**Work instruction:** According to the text on special fee review entities, when will the United States Trustee ordinarily seek the appointment of a fee review entity?

G. Special Fee Review Entities

    1. Generally: In a larger chapter 11 case where a significant 
number of professionals will be retained and the normal fee application 
and review process would be especially burdensome, the United States 
Trustee ordinarily will seek the court's appointment of a special fee 
review entity, such as a fee review committee or an independent fee 
examiner. Such an entity can assist the court and parties in reviewing 
fee applications and can bring consistency, predictability, and 
transparency to the process. Although whether a fee review entity is 
appointed is ultimately the court's decision, the United States Trustee 
will follow these Guidelines in connection with fee review entities, 
subject to the court's directions and orders.
    2. Timing: The United States Trustee ordinarily will seek the 
appointment of a fee review entity as soon as practicable after the 
order for relief.
    3. Purpose: A fee review entity's primary purpose is to ensure that 
professional fees and expenses paid by the estate are reasonable, 
actual, and necessary, as required by section 330 of the Code. Thus, a 
fee review entity should monitor, review, and where appropriate, object 
to interim and final applications for fees and expenses filed by 
professionals who seek compensation from the estate. If a case has a 
monthly compensation order permitting the payment of fees and expenses 
before approval of interim or final applications, the fee review entity 
should also monitor, review, and where appropriate, object to monthly 
invoices submitted for payment. The fee review entity can also 
establish other measures

[[Page 36257]]

to assist the court and the professionals in complying with the Code, 
the Federal Rules of Bankruptcy Procedure, local rules or general 
orders, the Guidelines, and other controlling law within the 
jurisdiction. In the absence of local rules or general orders and other 
controlling law within the jurisdiction, a fee review entity should 
monitor, review, and where appropriate, object to interim and final fee 
applications under section 330 in accordance with these Guidelines.
    4. Models: A fee review entity can take one of several forms. The 
determination of the appropriate form for a particular case will be the 
product of consultation among the United States Trustee, the debtor, 
and any official committee, but it is ultimately the court's decision. 
There are several possible models, including a fee review committee, a 
fee review committee with an independent member, and an independent fee 
examiner.
    a. Fee review committee: The court could appoint a Fee Review 
Committee, which should ordinarily consist of representatives of the 
debtor-in-possession, the unsecured creditors committee, any other 
official committee, and the United States Trustee. The representatives 
of the debtor-in-possession and the official committee(s) should not be 
retained professionals whose fees and expenses will be subject to 
review by the Fee Review Committee. One member of the Fee Review 
Committee should be designated as chairman, but that person's function 
should be administrative. The chairman should serve as a point of 
contact for any professionals retained by the Fee Review Committee.

**Information provided:**
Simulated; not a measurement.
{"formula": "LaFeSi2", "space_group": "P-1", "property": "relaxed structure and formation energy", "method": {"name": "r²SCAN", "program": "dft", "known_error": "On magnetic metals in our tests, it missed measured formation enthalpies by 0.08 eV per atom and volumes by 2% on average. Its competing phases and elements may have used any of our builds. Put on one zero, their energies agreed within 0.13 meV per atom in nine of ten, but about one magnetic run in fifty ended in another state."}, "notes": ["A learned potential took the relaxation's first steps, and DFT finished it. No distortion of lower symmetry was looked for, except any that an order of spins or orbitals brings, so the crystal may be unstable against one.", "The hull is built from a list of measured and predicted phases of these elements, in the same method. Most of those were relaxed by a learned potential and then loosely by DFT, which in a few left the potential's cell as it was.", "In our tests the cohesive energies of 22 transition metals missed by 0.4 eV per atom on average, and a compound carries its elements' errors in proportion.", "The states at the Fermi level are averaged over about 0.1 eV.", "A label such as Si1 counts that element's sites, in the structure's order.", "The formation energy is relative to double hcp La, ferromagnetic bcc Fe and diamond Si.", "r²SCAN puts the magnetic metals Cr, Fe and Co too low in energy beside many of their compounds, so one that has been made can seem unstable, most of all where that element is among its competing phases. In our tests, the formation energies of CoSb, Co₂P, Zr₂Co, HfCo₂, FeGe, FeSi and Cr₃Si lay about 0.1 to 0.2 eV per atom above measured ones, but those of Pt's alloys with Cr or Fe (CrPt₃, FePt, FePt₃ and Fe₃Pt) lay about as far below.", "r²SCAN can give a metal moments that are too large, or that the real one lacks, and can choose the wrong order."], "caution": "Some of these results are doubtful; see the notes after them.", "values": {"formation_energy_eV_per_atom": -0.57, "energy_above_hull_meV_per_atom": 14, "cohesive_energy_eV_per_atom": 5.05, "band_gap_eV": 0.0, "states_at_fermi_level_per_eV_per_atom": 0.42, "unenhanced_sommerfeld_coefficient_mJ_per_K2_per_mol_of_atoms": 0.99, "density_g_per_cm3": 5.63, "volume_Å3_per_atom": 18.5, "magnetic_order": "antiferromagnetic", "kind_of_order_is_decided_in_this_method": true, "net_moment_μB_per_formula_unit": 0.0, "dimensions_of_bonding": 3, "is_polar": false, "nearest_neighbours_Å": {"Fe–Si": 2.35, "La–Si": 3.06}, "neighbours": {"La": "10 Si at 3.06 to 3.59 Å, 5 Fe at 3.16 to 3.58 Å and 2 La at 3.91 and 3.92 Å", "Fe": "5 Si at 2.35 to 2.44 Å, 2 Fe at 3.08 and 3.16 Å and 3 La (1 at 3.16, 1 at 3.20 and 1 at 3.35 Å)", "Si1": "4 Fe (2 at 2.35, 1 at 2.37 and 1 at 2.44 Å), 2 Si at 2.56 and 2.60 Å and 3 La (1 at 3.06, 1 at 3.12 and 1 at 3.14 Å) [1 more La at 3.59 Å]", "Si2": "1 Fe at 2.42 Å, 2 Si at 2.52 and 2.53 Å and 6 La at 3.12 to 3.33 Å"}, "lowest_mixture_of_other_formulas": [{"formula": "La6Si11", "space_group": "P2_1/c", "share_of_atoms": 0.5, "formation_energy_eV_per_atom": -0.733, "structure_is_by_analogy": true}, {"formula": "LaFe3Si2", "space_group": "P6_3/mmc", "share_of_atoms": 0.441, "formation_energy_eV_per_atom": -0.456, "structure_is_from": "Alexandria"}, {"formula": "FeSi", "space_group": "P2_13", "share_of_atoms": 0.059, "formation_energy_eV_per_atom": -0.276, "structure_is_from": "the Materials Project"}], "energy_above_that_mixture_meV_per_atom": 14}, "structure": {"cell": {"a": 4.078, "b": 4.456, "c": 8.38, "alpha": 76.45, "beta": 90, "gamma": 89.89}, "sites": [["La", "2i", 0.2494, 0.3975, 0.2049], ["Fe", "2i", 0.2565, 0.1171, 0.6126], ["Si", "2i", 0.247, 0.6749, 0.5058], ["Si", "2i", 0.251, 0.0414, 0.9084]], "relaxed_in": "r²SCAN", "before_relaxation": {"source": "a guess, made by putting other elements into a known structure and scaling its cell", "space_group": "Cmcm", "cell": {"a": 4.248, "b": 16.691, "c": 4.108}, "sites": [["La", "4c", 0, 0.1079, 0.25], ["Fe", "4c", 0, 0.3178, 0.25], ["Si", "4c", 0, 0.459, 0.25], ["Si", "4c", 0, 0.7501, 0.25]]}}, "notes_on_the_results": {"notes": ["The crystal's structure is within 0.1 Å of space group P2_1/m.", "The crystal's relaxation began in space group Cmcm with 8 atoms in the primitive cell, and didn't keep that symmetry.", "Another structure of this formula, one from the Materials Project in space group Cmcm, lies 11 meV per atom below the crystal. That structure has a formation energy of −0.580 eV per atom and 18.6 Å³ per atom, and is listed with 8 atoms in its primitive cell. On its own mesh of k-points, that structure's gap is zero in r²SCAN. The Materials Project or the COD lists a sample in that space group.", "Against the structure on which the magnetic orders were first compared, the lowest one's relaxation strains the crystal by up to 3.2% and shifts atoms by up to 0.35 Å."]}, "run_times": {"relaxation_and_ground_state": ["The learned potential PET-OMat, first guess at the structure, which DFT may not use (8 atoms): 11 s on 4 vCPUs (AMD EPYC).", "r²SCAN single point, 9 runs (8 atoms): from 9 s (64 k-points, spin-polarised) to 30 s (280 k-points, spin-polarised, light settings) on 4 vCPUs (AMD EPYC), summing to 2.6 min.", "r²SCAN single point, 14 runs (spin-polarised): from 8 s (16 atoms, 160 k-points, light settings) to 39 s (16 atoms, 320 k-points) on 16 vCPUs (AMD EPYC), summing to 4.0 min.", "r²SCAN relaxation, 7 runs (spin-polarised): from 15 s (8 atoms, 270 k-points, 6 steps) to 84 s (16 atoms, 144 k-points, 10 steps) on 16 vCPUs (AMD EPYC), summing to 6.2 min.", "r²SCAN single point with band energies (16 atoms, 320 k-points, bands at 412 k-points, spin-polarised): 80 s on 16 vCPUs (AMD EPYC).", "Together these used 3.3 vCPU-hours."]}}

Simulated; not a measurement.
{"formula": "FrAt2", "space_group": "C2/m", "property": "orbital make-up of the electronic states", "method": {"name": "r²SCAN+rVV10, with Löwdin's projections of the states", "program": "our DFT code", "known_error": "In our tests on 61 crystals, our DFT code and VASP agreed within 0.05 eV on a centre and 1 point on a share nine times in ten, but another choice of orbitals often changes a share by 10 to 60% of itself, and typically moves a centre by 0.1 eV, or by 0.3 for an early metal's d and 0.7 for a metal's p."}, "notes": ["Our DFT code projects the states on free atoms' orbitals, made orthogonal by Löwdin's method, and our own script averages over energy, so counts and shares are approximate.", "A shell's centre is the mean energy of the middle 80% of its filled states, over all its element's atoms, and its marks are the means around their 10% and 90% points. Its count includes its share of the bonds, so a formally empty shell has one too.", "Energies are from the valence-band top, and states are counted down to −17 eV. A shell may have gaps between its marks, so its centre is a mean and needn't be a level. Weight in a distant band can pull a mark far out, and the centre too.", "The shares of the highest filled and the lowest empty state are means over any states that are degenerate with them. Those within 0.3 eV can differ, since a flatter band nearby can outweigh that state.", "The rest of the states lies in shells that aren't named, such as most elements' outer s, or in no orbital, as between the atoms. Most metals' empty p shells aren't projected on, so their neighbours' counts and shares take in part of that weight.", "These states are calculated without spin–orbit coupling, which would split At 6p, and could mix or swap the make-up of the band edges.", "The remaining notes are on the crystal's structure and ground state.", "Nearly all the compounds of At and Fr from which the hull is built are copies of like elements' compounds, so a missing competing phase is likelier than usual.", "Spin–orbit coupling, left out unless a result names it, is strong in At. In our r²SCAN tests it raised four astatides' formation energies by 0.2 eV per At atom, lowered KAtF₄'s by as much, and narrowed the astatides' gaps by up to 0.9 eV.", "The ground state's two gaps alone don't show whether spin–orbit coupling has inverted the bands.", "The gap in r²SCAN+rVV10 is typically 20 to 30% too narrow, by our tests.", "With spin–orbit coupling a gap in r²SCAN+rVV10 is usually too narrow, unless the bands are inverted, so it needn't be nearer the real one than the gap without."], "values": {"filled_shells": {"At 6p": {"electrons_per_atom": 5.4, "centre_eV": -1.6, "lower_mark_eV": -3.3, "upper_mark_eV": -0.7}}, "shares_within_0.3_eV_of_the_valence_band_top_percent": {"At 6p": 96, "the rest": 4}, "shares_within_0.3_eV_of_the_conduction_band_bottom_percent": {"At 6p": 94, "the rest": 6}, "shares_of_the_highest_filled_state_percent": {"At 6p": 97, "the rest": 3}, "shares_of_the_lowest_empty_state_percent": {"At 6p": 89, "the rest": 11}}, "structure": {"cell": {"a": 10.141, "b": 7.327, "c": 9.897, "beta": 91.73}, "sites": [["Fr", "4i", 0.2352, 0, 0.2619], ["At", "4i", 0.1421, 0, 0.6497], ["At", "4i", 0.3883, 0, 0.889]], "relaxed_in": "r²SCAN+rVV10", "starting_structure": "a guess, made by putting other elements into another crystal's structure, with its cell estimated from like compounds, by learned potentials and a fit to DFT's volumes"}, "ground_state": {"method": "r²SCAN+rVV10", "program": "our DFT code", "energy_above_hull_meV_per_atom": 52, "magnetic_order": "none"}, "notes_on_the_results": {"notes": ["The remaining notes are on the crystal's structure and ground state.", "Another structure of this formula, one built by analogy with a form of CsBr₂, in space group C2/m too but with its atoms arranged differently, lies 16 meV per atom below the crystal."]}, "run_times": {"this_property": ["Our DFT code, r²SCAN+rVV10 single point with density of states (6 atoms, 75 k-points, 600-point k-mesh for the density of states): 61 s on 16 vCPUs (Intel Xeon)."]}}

**Task output:** As soon as practicable after the order for relief.